Before preaching, it is important to have the end in sight. Is our goal really to have people remember the details of the sermon? It seems that both preachers and listeners alike assume that the listener is supposed to remember the outline of the message. So preachers lament the lack of note-taking, or actively encourage it, perhaps by giving “fill in the blank” outlines. Another approach is to use powerpoint projection with the outline visually presented to the listener. And, of course, there’s the common approach of preaching with memorable, sometimes alliterated, points that function as “hooks to hang thoughts on.” None of these things are wrong (or right), but they all point toward the goal of having listeners remember the outline of the sermon (or at least have a written record of it for future consultation).

Perhaps it is time to question the value of remembering or recording a sermon’s outline.
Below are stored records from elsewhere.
ordered W₀.₂₅Mo₀.₇₅SSe (space group Cm, monoclinic), +3% [001] uniaxial strain | PBE+D3(BJ) | directional harmonic mean hole mass ⟨1/mh*⟩⁻¹: 0.748 m₀ | strain energy: 9.560 meV atom⁻¹ | uniaxial stress (tension positive): 5.372 GPa
BeS2 (space group Cccm), +1.5% biaxial strain in the (001) plane | SCAN | directional harmonic mean hole mass ⟨1/mh*⟩⁻¹: 0.301 m₀ | strain energy: 3.411 meV atom⁻¹ | mean biaxial stress (tension positive): 1.742 GPa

First-principles data

4H-SiC(0001), with one H on each top Si atom, after adsorbing 6.1 HCl per nm², reaction HCl(g) → HCl(surface, split or whole), A = 0.98 nm² per surface cell by r2SCAN+rVV10 (remark: this method missed its lab check on metals; a rebuilt layer, which a real surface needn't reach; on the hexagonally stacked one of this polytype's two terraces) -> mean ΔE_rxn from zero up to this coverage -0.42 eV, average reaction energy from 4.1 per nm² to this coverage -0.05 eV
initially pristine α-MoO3(010) with HF adsorbed at 3.1 nm⁻², reaction HF(g) → HF(surface, split or whole), A = 1.29 nm² per surface cell by RPBE//r2SCAN+rVV10 (remark: not checked against measurements; the slab may be too thin) -> mean ΔE_rxn from zero up to this coverage -0.13 eV, average reaction energy from 1.5 per nm² to this coverage -0.26 eV
bare InP(110) following chlorine adsorption, 1.4 × 10¹⁴ cm⁻² Cl added, reaction 1/2 Cl2(g) → Cl(surface), A = 1.47 nm² per surface cell by r2SCAN+rVV10 (remark: this method missed its lab check on metals) -> mean ΔE_rxn from zero up to this coverage -1.70 eV
rearranged form of amorphous SiO2 with OH, after replacing 1.4 OH per nm² by F, reaction OH(surface) + HF(g) → F(surface) + H2O(g), 1.45 nm² cell by HSE06//r2SCAN+rVV10 (remark: not checked against measurements; one patch of a glass that a learned potential made) -> mean ΔE_rxn from zero up to this coverage -0.38 eV, average reaction energy from 0.7 per nm² to this coverage -0.37 eV
initially unpassivated aluminum (111) surface with iodine adsorbed to an areal density of 7.3 atoms/nm², reaction HI(g) → I(surface) + 1/2 H2(g), A = 0.83 nm² per surface cell by rev-vdW-DF2//r2SCAN+rVV10 (remark: r2SCAN+rVV10 missed its lab check; a rebuilt layer, which a real surface needn't reach) -> mean ΔE_rxn from zero up to this coverage -1.31 eV
initially bare Mo(110), after adsorbing 3.6 S per nm², reaction H2S(g) → S(surface) + H2(g), 0.84 nm² cell by rev-vdW-DF2//r2SCAN+rVV10 (remark: r2SCAN+rVV10 missed its lab check) -> mean ΔE_rxn from zero up to this coverage -3.12 eV
HF-covered MgO(100) (0.7 HF/nm², initially bare), reaction HF(g) → HF(surface, split or whole), A = 1.41 nm² per surface cell by RPBE//r2SCAN+rVV10 (remark: not checked against measurements) -> mean ΔE_rxn from zero up to this coverage -0.66 eV
initially unpassivated iridium (111) surface with bromine adsorbed to an areal density of 1.3 atoms/nm², reaction HBr(g) → Br(surface) + 1/2 H2(g), A = 0.76 nm² per surface cell by RPBE//r2SCAN+rVV10 (remark: r2SCAN+rVV10 missed its lab check) -> mean ΔE_rxn from zero up to this coverage -0.77 eV
anatase-phase TiO2(101) slab, bare at the start, after O → 2 F replacement at 5.2 O sites per nm², reaction O(surface) + 2 HF(g) → 2 F(surface) + H2O(g), A = 1.16 nm² per surface cell by rev-vdW-DF2//r2SCAN+rVV10 (remark: not checked against measurements) -> mean ΔE_rxn from zero up to this coverage -1.30 eV, average reaction energy from 3.4 per nm² to this coverage -1.29 eV
hydroxylated monoclinic ZrO2(-111), with 4.5 bridging OH per nm², after adsorbing 1.5 HCl per nm², reaction HCl(g) → HCl(surface, split or whole), 1.33 nm² cell by rev-vdW-DF2//r2SCAN+rVV10 (remark: not checked against measurements; a rebuilt layer, which a real surface needn't reach) -> mean ΔE_rxn from zero up to this coverage -1.65 eV, average reaction energy from 0.8 per nm² to this coverage -1.67 eV
bare RuAl(110) following oxygen adsorption, 4.0 × 10¹⁴ cm⁻² O added, reaction 1/2 O2(g) → O(surface), A = 1.00 nm² per surface cell by rev-vdW-DF2//r2SCAN+rVV10 (remark: r2SCAN+rVV10 missed its lab check; r2SCAN+rVV10's magnetism here may be an artefact; this coverage is unstable against its neighbours, or a lower structure was missed) -> mean ΔE_rxn from zero up to this coverage -3.16 eV, average reaction energy from 1.0 per nm² to this coverage -3.16 eV
(-111) surface of monoclinic HfO2, bare at first, after ligand exchange of 10.7 O per nm² at a ratio of 2 F per O, reaction O(surface) + F2(g) → 2 F(surface) + 1/2 O2(g), A = 1.31 nm² per surface cell by HSE06//r2SCAN+rVV10 (remark: not checked against measurements; a rebuilt layer, which a real surface needn't reach) -> mean ΔE_rxn from zero up to this coverage -4.64 eV
initially bare amorphous Al2O3 surface at an adsorbed HCl coverage of 2.7 nm⁻², reaction HCl(g) → HCl(surface, split or whole), A = 1.11 nm² per surface cell by r2SCAN+rVV10 (remark: not checked against measurements; a rebuilt layer, which a real surface needn't reach; one patch of a glass that a learned potential made) -> mean ΔE_rxn from zero up to this coverage -2.04 eV, average reaction energy from 0.9 per nm² to this coverage -1.76 eV
diamond (100) surface, initially bare with (2×1) symmetric dimers, with 23.7 × 10¹⁴ O atoms/cm² adsorbed, reaction O(g) → O(surface), A = 1.01 nm² per surface cell by RPBE//r2SCAN+rVV10 (remark: r2SCAN+rVV10 missed its lab check on metals; a rebuilt layer, which a real surface needn't reach; r2SCAN+rVV10's magnetism here may be an artefact) -> mean ΔE_rxn from zero up to this coverage -5.00 eV
initially bare Si0.5Ge0.5(100), with buckled dimers (p(2×2)), after adsorbing 9.8 F per nm², reaction F(g) → F(surface), A = 1.23 nm² per surface cell by rev-vdW-DF2//r2SCAN+rVV10 (remark: r2SCAN+rVV10 missed its lab check on metals; a rebuilt layer, which a real surface needn't reach; one random arrangement of the alloy) -> mean ΔE_rxn from zero up to this coverage -5.44 eV
initially unpassivated copper (110) surface with chlorine adsorbed to an areal density of 5.6 atoms/nm², reaction Cl(g) → Cl(surface), A = 0.72 nm² per surface cell by RPBE//r2SCAN+rVV10 (remark: r2SCAN+rVV10 missed its lab check) -> mean ΔE_rxn from zero up to this coverage -3.14 eV
germanium (100) surface, initially bare with p(2×2) buckled dimers, with 7.8 × 10¹⁴ H atoms/cm² adsorbed, reaction 1/2 H2(g) → H(surface), A = 1.28 nm² per surface cell by r2SCAN+rVV10 (remark: this method missed its lab check on metals; a rebuilt layer, which a real surface needn't reach) -> mean ΔE_rxn from zero up to this coverage -0.53 eV, average reaction energy from 6.2 per nm² to this coverage 0.01 eV
initially bare TiN(100), after adsorbing 11.2 O per nm², reaction H2O(g) → O(surface) + H2(g), 0.71 nm² cell by rev-vdW-DF2//r2SCAN+rVV10 (remark: not checked against measurements; a rebuilt layer, which a real surface needn't reach; the slab may be too thin) -> mean ΔE_rxn from zero up to this coverage -0.61 eV
initially bare AlN(10-10), after replacing 2.2 N per nm² by 3 Cl each, reaction N(surface) + 3/2 Cl2(g) → 3 Cl(surface) + 1/2 N2(g), 0.93 nm² cell by rev-vdW-DF2//r2SCAN+rVV10 (remark: not checked against measurements) -> mean ΔE_rxn from zero up to this coverage -6.45 eV
hydroxylated bixbyite In2O3(111), with 3.4 bridging OH per nm², after replacing 0.6 OH per nm² by Cl, reaction OH(surface) + HCl(g) → Cl(surface) + H2O(g), 1.78 nm² cell by r2SCAN+rVV10 (remark: not checked against measurements) -> mean ΔE_rxn from zero up to this coverage -1.05 eV
initially bare Rh(111), after adsorbing 16.1 H per nm², reaction 1/2 H2(g) → H(surface), 0.75 nm² cell by r2SCAN+rVV10 (remark: this method missed its lab check; r2SCAN+rVV10's magnetism here may be an artefact) -> mean ΔE_rxn from zero up to this coverage -0.59 eV, average reaction energy from 12.1 per nm² to this coverage -0.55 eV
Si(110)-H surface (one H on each top Si atom) at an adsorbed HF coverage of 3.2 per nm², reaction HF(g) → HF(surface, split or whole), A = 1.25 nm² per surface cell by HSE06//r2SCAN+rVV10 (remark: r2SCAN+rVV10 missed its lab check on metals; a rebuilt layer, which a real surface needn't reach) -> mean ΔE_rxn from zero up to this coverage -0.85 eV, average reaction energy from 2.4 per nm² to this coverage -0.92 eV
structurally rearranged OH-functionalized amorphous InGaZnO4 surface following OH-to-Br ligand exchange at 0.9 nm⁻², reaction OH(surface) + 1/2 Br2(g) → Br(surface) + 1/2 O2(g) + 1/2 H2(g), A = 1.16 nm² per surface cell by HSE06//r2SCAN+rVV10 (remark: not checked against measurements; one patch of a glass that a learned potential made) -> mean ΔE_rxn from zero up to this coverage 0.95 eV
β-phase Si3N4(0001) with 6.0 nm⁻² OH and 6.0 nm⁻² NH, with 2.0 nm⁻² OH exchanged for F, reaction OH(surface) + HF(g) → F(surface) + H2O(g), A = 1.50 nm² per surface cell by rev-vdW-DF2//r2SCAN+rVV10 (remark: not checked against measurements; the starting surface has a lower form) -> mean ΔE_rxn from zero up to this coverage -0.36 eV, average reaction energy from 0.7 per nm² to this coverage -0.39 eV
initially bare cubic TaN(100), after adsorbing 5.2 Cl per nm², reaction Cl(g) → Cl(surface), 0.77 nm² cell by r2SCAN+rVV10 (remark: not checked against measurements; r2SCAN+rVV10's magnetism here may be an artefact; the starting surface has a lower form) -> mean ΔE_rxn from zero up to this coverage -4.32 eV
initially unpassivated ruthenium (0001) surface with chlorine adsorbed to an areal density of 5.3 atoms/nm², reaction HCl(g) → Cl(surface) + 1/2 H2(g), A = 0.76 nm² per surface cell by RPBE//r2SCAN+rVV10 (remark: r2SCAN+rVV10 missed its lab check) -> mean ΔE_rxn from zero up to this coverage -1.14 eV
hydroxylated wurtzite ZnO(0001) (5.6 bridging OH nm⁻²) after Br substitution of 0.9 OH nm⁻², reaction OH(surface) + 1/2 Br2(g) → Br(surface) + 1/2 O2(g) + 1/2 H2(g), A = 1.08 nm² per surface cell by HSE06//r2SCAN+rVV10 (remark: not checked against measurements; a rebuilt layer, which a real surface needn't reach; the polar slab has an unscreened field) -> mean ΔE_rxn from zero up to this coverage 0.60 eV
initially unpassivated platinum (111) surface with oxygen adsorbed to an areal density of 15.0 atoms/nm², reaction H2O(g) → O(surface) + H2(g), A = 0.80 nm² per surface cell by rev-vdW-DF2//r2SCAN+rVV10 (remark: r2SCAN+rVV10 missed its lab check; a rebuilt layer, which a real surface needn't reach; r2SCAN+rVV10's magnetism here may be an artefact) -> mean ΔE_rxn from zero up to this coverage 1.57 eV
monolayer MoS2, after adsorbing 1.4 F per nm², reaction F(g) → F(surface), 1.40 nm² cell by RPBE//r2SCAN+rVV10 (remark: not checked against measurements) -> mean ΔE_rxn from zero up to this coverage -1.52 eV
otherwise bare NiSi(010) slab (Pnma, with b the smallest lattice parameter) carrying 0.9 H adatoms per nm², reaction H(g) → H(surface), A = 1.13 nm² per surface cell by RPBE//r2SCAN+rVV10 (remark: not checked against measurements; the starting surface has a lower form) -> mean ΔE_rxn from zero up to this coverage -2.74 eV
hydroxylated β-Ga2O3(010) surface (5.8 terminal OH nm⁻², 5.8 bridging OH nm⁻²) after substitution of Br for 5.8 OH nm⁻², reaction OH(surface) + HBr(g) → Br(surface) + H2O(g), A = 1.37 nm² per surface cell by r2SCAN+rVV10 (remark: not checked against measurements) -> mean ΔE_rxn from zero up to this coverage -0.47 eV, average reaction energy from 2.9 per nm² to this coverage -0.26 eV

Of course, the listener can think through the message later using the outline the preacher used (if a paper record of the sermon’s content is necessary, perhaps give out a handout after the service is over?) Would it not be a better goal for people to think through the text later, rather than through the preacher’s outline?

The real goal of preaching is lives transformed by God’s Word. Any transformation should come from the biblical passage’s main idea relevantly applied to the listener’s life. The goal is not memorization, but transformation. Yet if something should be remembered, surely it should be the main idea, clearly derived from the passage and relevantly applied. The outline of a message is there to order thought, to ensure progress and to serve the big idea and its purpose. The outline is not king. It is merely a discreet servant, usually serving behind the scenes.